A new way to solve Quartics (Reposted)

Since I was unable to explain this properly last time,I have reposted.Hope this clears the concept. We see an easy but rather useful radical here.

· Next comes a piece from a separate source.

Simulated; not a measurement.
{"film": "amorphous In–Ga–Zn oxide (In:Ga:Zn = 4:1:1)", "defect": "one added H", "method": "Plane-wave PAW DFT in VASP 6.6.1, with the potentials In_d, Ga_d_GW, Zn, O and H, at 450 eV, in a periodic amorphous cell of about 72 metal atoms, made self-consistent at the one k-point (¼, ¼, ¼). Each run begins with a rough one in PBEsol, which in a charged cell gives a BRMIX warning, as it starts from neutral atoms. Every run is a single point at a structure that r²SCAN relaxed in our DFT code, in a cell that a learned potential had quenched. A defect's structure is a minimum from a search about one site. It needn't be the lowest there, nor its charge the stable one. The cell has one defect for about 100 O, and a uniform background cancels any charge. Its O are matched to the perfect film's by the least movement, which also names any vacant site, and a distance from the defect is from the nearest of that site and its H. r²SCAN and LAK are meta-GGAs, and HSE06 is a screened hybrid. A shift is a core electron's binding energy, as XPS sees it, less its element's mean in the perfect cell. An initial-state shift has no hole, and is that of the depth of r²SCAN's 1s level, for the metals too. A shift with the hole comes from the cost in total energy of taking an electron from one atom's O 1s, In 3d, Ga 2p or Zn 2p shell and out of the cell, while the valence electrons relax, without spin, and the atoms and the other core electrons are held. That cost less the 1s level's depth is set against its mean over eight O, or two atoms of that metal, drawn at random from the perfect cell, and the difference is added to the initial-state shift. A defect's cell is aligned with the perfect one on the levels of the half of the atoms that lie furthest from the defect. The atoms described are any hydroxyl's O, the nearest metal to any H on metal and, where electrons are trapped, the nearby metal or pair of metals whose spheres gain most s electrons in r²SCAN. Beside an H, those must also match the metals that hold the electrons in our DFT code. In a few per cent of traps, the second metal so chosen holds little of them. If that leaves no O or no metal, the most changed one is added, which is that within 4 Å whose 1s level the defect moves most, up or down. In, Ga and Zn count as bonded to O within 2.65, 2.35 and 2.5 Å, and to H within 2.45, 2.2 and 2.25, and H to O within 1.3.", "film's_making": "The film is modelled by 7 cubic, periodic and stoichiometric cells of 174 atoms, with no surface and no hydrogen of their own. A learned potential cooled each from a melt, at 10 K/ps from 1,900 to 700 K, at no pressure. 1 more of this film's cells was dropped for beginning to crystallise. r²SCAN relaxed the cells to zero pressure, though a cube keeps a shear stress of about 1 GPa, and aged them: it put a vacancy (neutral, and +2) or a proton at each O, or a hydride beside each metal atom, relaxed, undid that and relaxed again, and kept any form that was over 0.04 eV lower with no O–O or metal–metal bond. A wider search can still find lower ones. A sputtered or ALD film isn't made so, and its structure may differ.", "known_errors": "An initial-state shift can have the wrong sign beside a defect: in our first 450 or so defects, r²SCAN's hole added 0.4 to 1.0 eV at a hydroxyl, and took 0.3 to 1.0 eV from a metal with trapped electrons, 0.2 ± 0.1 from a hydride's metal and 0.1 ± 0.2 from an O beside a vacancy. Beside a charged defect that was alone, with no free carriers, the shifts would be roughly 0.2 eV higher for each positive charge and lower for each negative one, which can be 100% of them, and that isn't added. The few drawn atoms leave the zero of the shifts with a hole unsure by about 0.04 eV, or 8% of a shift of 0.5 eV. In five defects' cells, a cutoff of 600 eV or four k-points moved r²SCAN's shifts by at most 0.01 eV, or 2% of their mean size. Between gases, such shifts were within about 5% of those of PySCF with all electrons, though each metal had only two or three gases. No larger cell was tried, and no second code has repeated a film.", "lab_check": "Against hydroxyls' measured O 1s shifts in eight crystalline hydroxides and oxyhydroxides, r²SCAN's were 13% (0.15 eV) off on average, mostly too small, which passes our bar of 25%. LAK's were 11% off, and HSE06's 12%. In amorphous InGaZnO₄, ZnGa₂O₄ and ZnAl₂O₄, seven separations of O 1s from a metal's line, less the same in that metal's own oxide, were 78% (0.19 eV) off in r²SCAN, which misses that bar, though the sources themselves scatter by about 0.3 eV. The shifts of metal–metal bonds in GaSe and InSe had the right sign and were 33% too small, but are too few for a test. No shift at a vacancy or a hydride was checked.", "series": "XPS shifts: added H atoms in amorphous In–Ga–Zn oxide (In:Ga:Zn = 4:1:1)", "cell": {"name": "cell 1, site 98", "atoms_with_no_defect": "In48 Ga12 Zn12 O102", "side_Å": 13.16, "film's_density_g/cm³": 6.37}, "charge": "−1", "hydrogen_is": "H on metal", "atoms_within_4_Å_of_the_defect_or_described_below,_by_their_numbers_in_this_cell,_xyz_in_Å": "H 174: 0.00 0.00 0.00; In 12: -0.05 -1.75 0.45; In 0: 1.02 1.58 -0.73; In 7: -2.23 0.75 0.48; O 117: 1.16 -0.15 -2.12; O 98: -0.95 2.38 -0.04; O 143: 0.93 -0.98 2.20; O 169: -2.07 -1.27 0.97; O 136: -2.17 0.11 -1.61; O 106: 1.39 2.10 1.25; In 35: -0.75 0.25 -3.09; O 124: -1.56 1.24 2.56; O 119: 0.28 -3.05 -1.22; O 154: -0.13 2.26 -2.55; In 20: -0.32 -0.14 3.54; In 23: -0.38 2.98 1.92; O 93: 2.99 1.96 -1.34; O 149: 0.39 -3.57 1.44; In 22: 1.26 -2.20 -2.98", "about_this_form": ["This form is a minimum in r²SCAN, but not in HSE06. Relaxing it in HSE06 in our DFT code led to another structure, with a move of 0.8 Å. All values here, HSE06's included, are at r²SCAN's structure.", "This form came from a search for H on metal, which usually isn't the lowest at this charge: in r²SCAN a hydroxyl beside a metal–metal bond is often lower.", "The film doesn't go back once this defect is undone, so its changes include a lasting rearrangement."], "atoms": [{"line": "O 1s of atom 93", "is": "the most changed O within 4 Å", "neighbours_(and_how_many_O_each_metal_has)": "Zn at 1.98 Å (4 O), In at 2.10 Å (5 O), Zn at 2.12 Å (5 O), In at 2.26 Å (6 O)", "from_the_defect_Å": 3.82, "in_the_perfect_film": "Zn at 2.04 Å (4 O), In at 2.09 Å (5 O), In at 2.18 Å (5 O), Zn at 2.28 Å (5 O)", "moved_from_there_Å": 0.18, "initial-state_shift_in_r²SCAN_eV": -0.19, "of_which_the_change_from_the_perfect_film_eV": -0.35, "shift_with_the_hole_eV": {"r²SCAN": -0.27, "LAK": -0.29, "HSE06": -0.29}}, {"line": "In 3d of atom 12", "is": "the nearest metal to an H on metal", "neighbours": "O at 2.12, 2.14, 2.15 and 2.15 Å; H at 1.81 Å; nearest metal In at 3.17 Å", "from_the_defect_Å": 1.81, "in_the_perfect_film": "O at 2.13, 2.13, 2.13, 2.15 and 2.17 Å; nearest metal Zn at 3.18 Å", "moved_from_there_Å": 0.23, "initial-state_shift_in_r²SCAN_eV": 0.38, "of_which_the_change_from_the_perfect_film_eV": 0.09, "shift_with_the_hole_eV": {"r²SCAN": 0.17, "LAK": 0.19, "HSE06": 0.18}}], "other_atoms_within_4_Å": {"columns": "the atom (and its neighbours), its distance from the defect in Å, its initial-state shift in r²SCAN, and the change in that from the perfect film, in eV", "rows": ["In 0 (5 O and 1 H, was 5 O) 2.02 0.21 0.14", "In 7 (5 O and 1 H, was 5 O) 2.40 0.28 -0.06", "O 117 (In4, was In3) 2.42 -0.14 -0.22", "O 98 (In4) 2.56 0.04 -0.12", "O 143 (In3) 2.58 -0.22 -0.28", "O 169 (In2Ga) 2.62 0.17 -0.24", "O 136 (In2Ga) 2.70 0.08 -0.07", "O 106 (In3) 2.81 -0.58 -0.12", "In 35 (5 O) 3.19 0.37 -0.16", "O 124 (In4) 3.24 0.68 -0.03", "O 119 (In3Zn) 3.30 0.46 0.06", "O 154 (In3Ga) 3.41 0.04 -0.13", "In 20 (4 O) 3.55 0.57 -0.12", "In 23 (5 O) 3.57 -0.18 -0.04", "O 149 (In3Zn) 3.87 -0.22 -0.07", "In 22 (6 O, was 5 O) 3.91 -0.13 -0.27"]}, "initial-state_shifts_in_r²SCAN_of_the_cell's_102_O": {"mean_change_from_the_perfect_film_of_the_11_within_4_Å_eV": -0.14, "greatest_eV": {"here": 0.85, "at_the_same_sites_in_the_perfect_film": 0.9}, "number_over_+0.8_eV": {"here": 1, "at_the_same_sites_in_the_perfect_film": 1}}, "rough_addition_to_the_shifts_beside_the_defect_if_it_were_alone,_with_no_background_or_free_carriers,_as_a_point_charge_in_the_film's_calculated_static_permittivity_eV": -0.18, "mean_seconds_for_one_hole_on_16_vCPUs,_with_the_last_two_starting_from_r²SCAN's_orbitals": {"the start in PBEsol": 284, "r²SCAN": 514, "LAK": 655, "HSE06": 2812}, "run_times": ["r²SCAN ground state, with core levels and field gradients, in VASP, 2 runs (174 to 175 atoms): 475 to 592 s each on 16 vCPUs (Intel Xeon).", "single points with a core hole in r²SCAN, then LAK, then HSE06, in VASP, 2 runs (175 atoms): 3,777 to 4,756 s each on 16 vCPUs (AMD EPYC).", "LAK ground state, with core levels and field gradients, in VASP (175 atoms): 779 s on 16 vCPUs (Intel Xeon).", "HSE06 ground state, with core levels and field gradients, in VASP (175 atoms): 4,485 s on 16 vCPUs (AMD EPYC)."]}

It works over only positives,I will show you how to use this over$(-\infty,\infty)$ $a+b+c=\sqrt{a^2+b^2+c^2+(2ab+2bc+2ca)}=\sqrt{a^2+b^2+c^2+\sqrt{4a^2b^2+4b^2c^2+4c^2a^2+8abc(a+b+c)}}$ put $x=a+b+c$ :$x=\sqrt{a^2+b^2+c^2+\sqrt{4a^2b^2+4b^2c^2+4c^2a^2+8abcx}}$ Let $x=\sqrt{α+\sqrt{β+γx}}$, then $x^4-2αx^2-γx+(α^2-β)=0--(i)$. Comparing it to the original radical, $\begin{cases}α=a^2+b^2+c^2\\\dfrac{β}{4}=a^2 b^2+b^2 c^2+c^2 a^2\\\dfrac{γ^2}{64}=a^2 b^2 c^2 \end{cases}$. By Vieta’s, we have that $a^2, b^2, c^2$ are roots of the cubic: $z^3-αz^2+\dfrac{β}{4} z-\dfrac{γ^2}{64}=0--(ii)$. Just change $(\alpha,\beta,\gamma)=(\dfrac{-\alpha}{2},\dfrac{\alpha^2-4\gamma}{4},-\beta)$,then (i) becomes $P(x)=x^4+\alpha x^2+\beta x+\gamma$, and (ii) becomes $F(z)=z^3+\dfrac{\alpha}{2}z^2+ \dfrac{\alpha^2-4\gamma}{16}z-\dfrac{\beta^2}{64}$ since $x$ is $a+b+c$, and the equation in $z$ has roots $a^2,b^2,c^2$, we can say that the sum of the square roots of roots of F is a root of P, but wait!, we are squaring $abc$ to get $\beta$ in P. but if $\beta$ is positive, it would give $abc$ negative, which would change things. so we put $x= -x$, and get a negative $\beta$. This would simply result in $-1$ times the sum of the square roots of roots of F.